More than a shift in tone or tempo, moving through interiors feels like an entirely different style of play. My railgun operates at a maximum range of 3.5 kilometers, at which an enemy ship will either be totally unaware of my presence or rushing directly towards me, engines roaring. Combat at this range is about accurately placing a reticle on your target, as they move in a predictable arc, before they can get a chance to respond. Dogfights in open space, similarly, are about outmaneuvering your opponent in wide, slow arcs, delicately trying to balance the optimal firing ranges of your respective weapons. Sometimes you will perform precise maneuvers, cutting your thrusters mid flight to quickly turn and obliterate your pursuer, but for the most part, dogfighting relies on gestural movements. The same cannot be said for fighting in interiors.
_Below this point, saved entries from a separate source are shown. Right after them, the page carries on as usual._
Ga 1.046 7.272 11.043
Ga 8.408 3.689 11.082
Zn 3.296 5.053 11.114
O 6.576 3.974 11.34
O 4.743 8.798 11.272
Ga 5.405 2.51 11.38
Zn 0.36 4.4 11.357
Zn 10.764 10.009 11.421
O 7.135 10.384 11.361
O 3.698 3.209 11.507
Zn 8.968 6.974 11.728
O 3.499 0.302 11.791
O 9.573 4.963 11.84
O 1.679 5.772 12.033
F 4.895 6.074 11.981
O 1.176 8.816 12.028
O 0.705 2.675 12.143
O 9.73 0.438 12.193
O 9.396 8.67 12.635
Zn 6.614 5.241 12.818
O 8.424 2.671 12.864
Zn 4.739 8.024 13.041
Zn 7.762 9.629 13.028
O 5.622 1.65 13.111
Ga 10.159 2.004 13.127
Al 4.118 0.538 13.396
O 8.018 6.275 13.619
Zn 0.002 8.598 13.687
Zn 9.693 5.309 13.791
O 3.033 7.533 13.857
Al 2.004 6.079 14.027
Ga 7.103 2.41 14.116
Zn 1.556 2.696 14.139
Zn 4.298 3.257 14.073
O 6.357 8.35 14.106
O 2.721 4.434 14.208
O 0.217 6.685 14.205
O 3.173 1.657 14.262
O 6.177 4.077 14.337
O 4.238 9.976 14.311
O 0.194 1.244 14.39
O 10.508 3.725 14.381
O 7.205 10.677 14.6
O 1.24 9.627 14.815
Al 2.851 8.918 14.945
Al 7.577 7.343 14.993
Al 5.794 9.796 15.275
Al 0.368 0.004 15.539
O 7.802 1.908 15.759
O 9.076 7.822 15.836
O 9.714 10.421 15.941
Al 8.14 0.201 15.977
O 4.333 5.698 16.001
O 1.804 6.016 15.958
Al 0.166 6.728 16.044
O 4.58 3.246 16.142
Al 10.745 3.77 16.106
Al 2.945 4.447 16.137
Al 5.889 4.789 16.065
O 1.484 3.256 16.242
O 6.8 6.392 16.221
O 5.319 0.163 16.553
O 10.099 5.418 16.573
O 3.192 8.424 16.585
O 6.413 8.919 16.696
O 0.909 0.534 17.044
O 7.392 4.168 16.98
Al 9.74 8.976 16.974
Al 4.829 1.792 17.108
O 0.341 8.204 17.063
O 9.841 2.864 17.245
Al 3.52 6.49 17.417
Al 1.611 1.999 17.524
Al 7.952 2.539 17.534
Al 8.555 5.37 17.547
O 7.739 0.049 17.722
Al 6.424 7.468 17.798
Al 1.93 8.662 17.835
O 3.28 1.541 17.936
O 3.052 4.732 17.921
Al 6.089 10.263 17.989
O 6.157 2.346 18.198
O 5.034 6.546 18.43
O 7.79 6.612 18.56
O 2.428 7.203 18.625
O 9.472 9.442 18.667
O 2.223 10.048 18.839
O 1.087 2.942 18.917
O 8.774 1.92 19.111
Al 10.195 3.079 19.11
O 9.177 4.586 19.095
O 5.963 8.825 19.067
Al 8.942 0.157 19.25
O 5.093 0.148 19.328
Al 3.33 0.356 19.257
Al 2.502 4.186 19.481
Al 5.739 3.102 19.721
O 3.937 3.109 20.099
O 6.457 4.696 20.053
O 1.132 5.297 20.068
Al 5.192 5.933 20.084
O 0.726 8.417 20.137
Al 9.998 8.512 20.064
Al 8.184 5.629 20.156
O 10.672 0.262 20.261
Al 2.021 6.964 20.334
Al 1.182 10.15 20.423
O 9.335 7 20.469
O 3.567 5.584 20.635
Al 5.032 8.649 20.571
O 7.75 10.806 20.556
O 2.444 0.433 20.794
Al 6.104 0.353 20.876
O 10.532 3.037 20.947
O 3.301 8.344 20.979
O 5.902 2.078 21.151
O 5.853 7.165 21.187
Al 0.568 4.371 21.428
O 9.522 9.194 21.648
Al 10.741 1.435 21.675
O 5.29 9.989 21.664
Al 4.25 2.637 21.848
O 8.368 5.552 22.028
O 2.184 3.765 22.05
O 1.825 6.643 22.143
Al 9.025 7.301 22.194
Al 8.401 10.486 22.23
O 0.951 10.07 22.36
O 9.229 1.131 22.524
Al 3.282 5.342 22.511
Al 2.348 0.323 22.586
O 3.959 1.153 22.777
O 4.71 4.09 22.814
Al 2.966 8.078 22.751
O 1.062 1.616 22.947
O 6.831 0.327 22.993
O 10.785 4.817 22.971
O 7.628 7.944 23.007
Al 5.969 7.226 23.084
O 4.205 6.838 23.162
Al 8.953 4.582 23.342
O 10.429 7.498 23.286
O 7.549 3.382 23.398
Al 10.613 9.317 23.378
Al 5.065 10.569 23.392
O 3.253 9.852 23.498
Al 7.895 1.663 23.551
Al 0.81 6.36 23.661
Al 1.641 3.267 23.779
O 8.96 9.953 23.901
Al 6.037 4.221 23.997
O 2.279 5.098 24.098
O 5.752 8.873 24.099
O 6.529 5.885 24.21
O 1.929 7.872 24.229
Al 7.699 8.892 24.558
O 3.019 2.739 24.761
Al 2.118 9.572 25.02
O 5.048 0.415 25.091
O 0.392 3.162 25.112
O 9.07 4.735 25.128
O 0.293 9.55 25.094
O 8.014 1.477 25.278
O 0.344 6.148 25.435

Relaxed structures: InHBr

Films of InHBr were cut with (001), (010) or (110) faces. Each has the bulk's composition, and bare surfaces. Indices refer to the conventional cell of the ordered crystal (C2/m). The in-plane lattice was held at the bulk's, and all atoms relaxed.

InHBr (C2/m), relaxed in r2SCAN (VASP):
{"group": "C2/m", "cell": {"a": 18.439, "b": 4.4, "c": 4.771, "beta": 104.97}, "sites": [["Br", "4i", 0.182, 0.5, 0.6822], ["H", "4i", 0.0209, 0, 0.5196], ["In", "4i", 0.1518, 0, 0.1518]]}

The (001) surface of InHBr (C2/m), 13.4 Å film, relaxed in r2SCAN (VASP):
18
Lattice="9.4239 0.0715 0 -1.0557 4.2631 0 0 0 25.0865" pbc="T T F"
In 5.578 3.644 6.58
Br 2.891 2.978 7.287
H 0.722 0.179 7.39
H 0.231 0.057 7.937
Br 6.365 1.576 8.698
In 3.449 0.854 9.441
In 7.11 4.023 11.073
Br 4.318 3.332 11.754
H 2.008 0.497 12.216
H 1.66 0.411 12.87
Br 7.718 1.911 13.332
In 4.926 1.22 14.013
In 0.219 0.054 15.645
Br 5.671 3.667 16.389
H 3.437 0.851 17.149
H 2.946 0.73 17.696
Br -0.278 2.193 17.8
In 6.458 1.599 18.506

The (010) surface of InHBr (C2/m), 13.1 Å film, relaxed in PBEsol (our DFT code):
36
Lattice="17.0387 -0.0003 0 -0.0036 4.6344 0 0 0 23.93" pbc="T T F"
H 8.9 0.002 6.6
Br 2.783 2.317 6.626
Br 14.252 2.318 6.626
H 8.135 4.633 6.6
In 5.587 2.318 6.654
In 11.448 2.316 6.654
In 2.269 0 8.57
Br 5.393 0.001 8.639
In 14.77 0 8.57
Br 11.642 4.633 8.639
H 0.381 2.321 9.4
H 16.654 2.313 9.4
H 8.901 0.004 10.685
H 8.134 4.63 10.685
Br 3.007 2.316 10.891
Br 14.028 2.318 10.891
In 5.946 2.318 10.966
In 11.089 2.316 10.966
Br 5.511 0.001 13.039
In 14.467 0 12.964
In 2.568 4.634 12.964
Br 11.525 4.633 13.039
H 0.38 2.321 13.245
H 16.655 2.313 13.245
H 8.902 0.004 14.53
H 8.133 4.631 14.53
Br 3.124 2.316 15.291
Br 13.911 2.318 15.291
In 6.248 2.317 15.36
In 10.787 2.317 15.36
Br 5.735 0.001 17.304
In 14.108 0.001 17.276
H 0.379 2.319 17.33
H 16.656 2.315 17.33
In 2.927 4.633 17.276
Br 11.301 4.634 17.304

The (110) surface of InHBr (C2/m), 12.7 Å film, relaxed in PBEsol (our DFT code):
18
Lattice="4.6344 0.0001 0 -2.3106 8.7953 0 0 0 24.2043" pbc="T T F"
Br 0.006 7.622 6.639
In 0.004 4.822 6.868
H 2.33 1.695 7.405
H 2.334 2.372 7.76
In 2.324 8.272 8.582
Br 2.321 5.188 8.85
Br 0.004 7.748 10.935
In 0.002 4.817 11.207
H 2.315 1.829 11.936
H 2.32 2.517 12.269
In 2.322 8.325 12.997
Br 2.319 5.393 13.269
Br 0.003 7.954 15.354
In 0 4.87 15.622
H 2.3 1.974 16.444
H 2.304 2.652 16.799
In 2.32 8.32 17.336
Br 2.318 5.52 17.565
Al -3.825 1.912 -10.703
Al 0 1.913 -10.704
Al 3.824 1.912 -10.704
Al -5.745 3.824 -10.695
Al -1.905 3.824 -10.695
Al 1.912 3.824 -10.704
Al -3.825 5.693 -10.716
Al 0 5.729 -10.694
Al 3.824 5.729 -10.695
Ti -7.646 -3.824 -8.559
Al 1.911 -1.916 -8.561
Ti -7.635 -0.016 -8.562
Ti -3.825 -0.005 -8.559
Ti -0.016 -0.015 -8.562
Al -5.734 1.912 -8.561
Al -1.917 1.913 -8.561
Al 1.912 1.913 -8.567
Ti -7.634 3.84 -8.563
Ti -3.826 3.829 -8.56
Ti -0.016 3.84 -8.562
Al 1.912 5.74 -8.561
Ti -0.005 7.649 -8.559
Al -5.629 -2.021 -8.544
Al -2.021 -2.021 -8.544
Al -5.628 5.847 -8.544
Al -2.022 5.846 -8.543
Al -7.656 -1.905 -6.429
Al -3.825 -1.882 -6.374
Al 0.004 -1.905 -6.429
Al -5.745 0.005 -6.428
Al -1.906 0.006 -6.428
Al 1.911 0.001 -6.426
Al -7.651 1.912 -6.426
Al -3.825 1.912 -6.421
Al 0 1.913 -6.426
Al -5.744 3.819 -6.429
Al -1.906 3.82 -6.429
Al 1.912 3.824 -6.426
Al -7.655 5.73 -6.429
Al -3.826 5.707 -6.374
Al 0.005 5.73 -6.429
Al -5.768 7.65 -6.374
Al -1.883 7.649 -6.374
Al 1.912 7.649 -6.422
Ti -5.745 -1.904 -4.293
Ti -1.905 -1.904 -4.293
Al -7.657 0.007 -4.283
Al -3.824 -0.021 -4.281
Al 0.006 0.006 -4.283
Ti -9.563 1.913 -4.273
Ti -5.734 1.912 -4.276
Ti -1.916 1.913 -4.276
Al -7.656 3.818 -4.282
Al -3.825 3.846 -4.282
Al 0.006 3.819 -4.283
Ti -9.562 5.741 -4.277
Ti -5.746 5.729 -4.293
Ti -1.906 5.729 -4.293
Al -7.629 7.649 -4.282
Al -0.022 7.649 -4.282
Ti -9.562 9.558 -4.276
Al -3.825 5.748 -2.168
Al -5.726 7.649 -2.168
Al -1.924 7.649 -2.168
Al -3.825 9.551 -2.168
Al -9.562 0.003 -2.135
Al -5.736 0.004 -2.142
Al -1.914 0.004 -2.141
Al -7.653 1.912 -2.135
Al -3.825 1.912 -2.14
Al 0.003 1.913 -2.135
Al -9.562 3.822 -2.135
Al -5.736 3.82 -2.142
Al -1.915 3.821 -2.142
Al -7.654 5.739 -2.142
Al 0.004 5.739 -2.142
Al -9.562 7.649 -2.14
Al -7.654 9.56 -2.142
Al 0.004 9.56 -2.141
Ti -3.825 3.83 -0.007
Al -5.738 5.737 -0.016
Al -1.912 5.737 -0.017
Ti -7.644 7.649 -0.007
Ti -3.825 7.649 -0.008
Ti -0.005 7.649 -0.007
Al -5.737 9.561 -0.017
Al -1.913 9.561 -0.016
Ti -3.825 11.469 -0.007

A periodic cell (Al80Ti26), relaxed in r2SCAN:
106
Lattice="-11.474 0 0 0 11.474 0 5.737 -5.737 -12.8422" pbc="T T T"
Ti -5.736 -5.732 -12.834
Ti -1.913 -5.732 -12.835
Al -3.824 -3.825 -12.813
Al 0.004 -3.824 -12.837
Al 3.821 -3.824 -12.837
Ti -5.731 -1.915 -12.825
Ti -1.917 -1.915 -12.826
Al -3.824 0.01 -12.841
Al 0 -0.002 -12.841
Al 3.826 -0.002 -12.841
Al -3.824 3.822 -12.839
Al 0 3.828 -12.84
Al 3.825 3.828 -12.84
Al -5.777 -3.829 -10.721
Al -1.873 -3.829 -10.721
Al 1.912 -3.821 -10.702
Al -3.825 -1.866 -10.706
Al -0.002 -1.905 -10.689
Al 3.827 -1.905 -10.689
Al -5.742 0.016 -10.695
Al -1.907 0.017 -10.695
Al 1.912 0.001 -10.697
Al -3.825 1.93 -10.716
Al 0.006 1.917 -10.697
Al 3.818 1.916 -10.697
Al -5.748 3.832 -10.694
Al -1.902 3.832 -10.693
Al 1.912 3.829 -10.695
Al -3.825 5.7 -10.724
Al 0.003 5.733 -10.694
Al 3.822 5.733 -10.694
Ti -7.637 -3.82 -8.558
Ti -0.013 -3.82 -8.557
Al 1.912 -1.918 -8.557
Ti -7.632 -0.017 -8.563
Ti -3.825 0.048 -8.588
Ti -0.018 -0.017 -8.563
Al -5.743 1.921 -8.558
Al -1.907 1.921 -8.558
Al 1.912 1.913 -8.551
Ti -3.825 3.819 -8.563
Ti -7.635 3.851 -8.561
Ti -0.015 3.851 -8.561
Al 1.912 5.749 -8.555
Al -5.62 5.855 -8.551
Al -5.617 -2.009 -8.539
Al -2.033 -2.008 -8.542
Al -2.031 5.855 -8.549
Al -7.635 -1.904 -6.424
Al -0.016 -1.904 -6.424
Al -5.671 -0.067 -6.442
Al -1.98 -0.067 -6.442
Al 1.912 0.001 -6.424
Al -7.625 1.885 -6.426
Al -3.825 1.901 -6.43
Al -0.025 1.885 -6.426
Al -5.745 3.819 -6.431
Al -1.905 3.82 -6.431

Fighting on the inside of an asteroid is quick, tense, and brutal. At sub-600m ranges, unguided rockets (which are primarily intended for use against massive, borderline stationery targets like cruisers) become shockingly effective, and the reduced flight speeds of interiors only accentuate this fact. Death comes quickly inside a broken moon, for both you and your opponent.
This shift requires you to not only switch to close range weapons, but to move in quick, jagged arcs. With a mouse, this means sudden, jerking flicks of the arm and wrist. It is a totally different physical sensation to the stable velocity and gentle curves of the game’s normal dogfights. The same is true of controllers, in which the light touches of dogfights are replaced by desperate, panicked rolls of the thumb.
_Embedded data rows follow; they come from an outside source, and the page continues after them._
O -6.262 -2.865 -3.543
O -8.837 -1.256 -3.47
O -3.835 -6.996 -3.448
Al -7.001 1.311 -2.472
Al -6.986 -6.713 -2.417
Al -2.306 -6.721 -2.374
Al -4.634 -2.696 -2.217
O -7.606 -8.118 -1.316
O -2.918 -8.148 -1.276
O -5.465 -6.494 -1.274
O -0.736 -6.509 -1.315
O -7.977 -5.527 -1.339
O -3.28 -5.496 -1.288
B -4.651 -5.388 -1.288
B 0.062 -5.397 -1.336
O -0.486 -4.135 -1.292
O -7.776 -2.496 -1.296
O -3.097 -2.499 -1.266
O -0.952 -1.491 -1.318
B -7.002 -1.358 -1.303
B -2.315 -1.362 -1.319
O -7.566 -0.11 -1.325
O -2.934 -0.133 -1.341
O -5.25 -4.132 -1.244
O -5.618 -1.484 -1.241
In -7.069 -4.136 -0.079
In -4.651 -8.051 0.041
In -0.027 -8.09 0.016
In -2.234 -4.078 -0.004
In -9.333 0.017 -0.033
In -4.643 0.04 -0.027
In -0.043 -0.011 -0.006
O -6.418 -7.955 1.323
O -1.763 -7.995 1.327
B -2.323 -6.747 1.342
O -8.367 -6.565 1.343
O -3.701 -6.625 1.315
O -1.542 -5.62 1.331
O -4.006 -3.973 1.265
O -8.713 -3.95 1.344
B -9.302 -2.681 1.337
B -4.511 -2.732 1.301
O -1.439 -2.536 1.329
O -8.503 -1.552 1.294
O -3.882 -1.555 1.277
O -6.396 0.057 1.297
O -1.78 0.099 1.31
B -6.994 -6.708 1.374
O -6.224 -5.552 1.405
B -0.088 -2.666 1.396
O -5.978 -2.696 1.482
Al -4.579 -5.434 2.389
Al -2.356 -1.323 2.436
Al -2.349 -9.402 2.463
Al -0.059 -5.399 2.494
Al -7.105 -1.115 2.454
B -6.296 -3.241 2.719
O -7.426 -2.771 3.325
O -5.468 -4.06 3.425
B -0.06 -8.079 3.539
O -3.132 -5.158 3.547
B -2.342 -4.029 3.534
O -2.927 -2.777 3.539
O -10.094 -1.104 3.525
O -0.847 -1.089 3.547
O -0.843 -9.197 3.587
O -3.322 -8.192 3.557
O -5.245 -6.775 3.591
O -0.61 -6.819 3.595
O -0.981 -4.158 3.59
O -5.494 -1.129 3.565
O -3.312 -0.152 3.577
O -7.974 -0.063 3.612
B -9.346 0.049 3.553
B -4.678 -0.005 3.552
In -2.378 -6.681 4.853
In -4.481 -2.556 4.959
O -1.374 -5.26 6.2
O -3.874 -4.249 6.191
O -1.755 -2.59 6.179
B -7.001 -1.405 6.16
O -6.203 -0.3 6.198
B -2.291 -1.324 6.252
O -3.664 -1.181 6.258
Al -2.326 -4.023 7.291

Cover, too, becomes so much more vital in close quarters combat. When dogfighting, cover is a temporary reprieve, one that will leave you extremely vulnerable to being outmaneuvered if you rely on it for too long. In more dense areas, however, you can more reliably predict where your opponent is actually going to approach from—there are simply fewer options for approaching you—creating deadly ambushes. However, the efficacy of cover extends to your enemies, too, with deadly ships hiding around every corner, or tucked into the awkward and raw crevices of dead dreadnaughts.
Even outside of combat, moving through interiors feels radically different. The approach to challenge and puzzle design changes dramatically. Where puzzles in open space are often about following a target, or flying from region to region of a given area, interior puzzles are all about noticing details and charting specific routes through tight corridors.
One early game boss fight relies on the player using their ship’s tractor beam to pick up large objects, before hurling them at the enemy to open up a damage phase. This fight takes place in a ship graveyard, which rapidly oscillates between tense, close quarters combat, and more open dogfighting between the large pieces of a broken ship. The fight has an incredible rhythm. You engage the boss at range, defeating the drones surrounding him and creating more debris to hurl. You fling yourself across the vastness of space to actually grab the dead drone, before dashing into the crevices of the shattered dreadnaught and waiting for the boss to come around the corner. When he does, you hurl the bit of metal into the front of his ship and then release a barrage of close range fire, dodging his shots the whole time. Then, the cycle restarts.
This boss fight highlights one of Everspace 2’s greatest accomplishments: the elegant transition between its two modes of play feels incredible, and allows for more dynamic engagements than just about any other space shooter that I’ve seen.Where other games in the genre have managed to excel in one field, or the other, Everspace 2 manages both, and is all the stronger for it.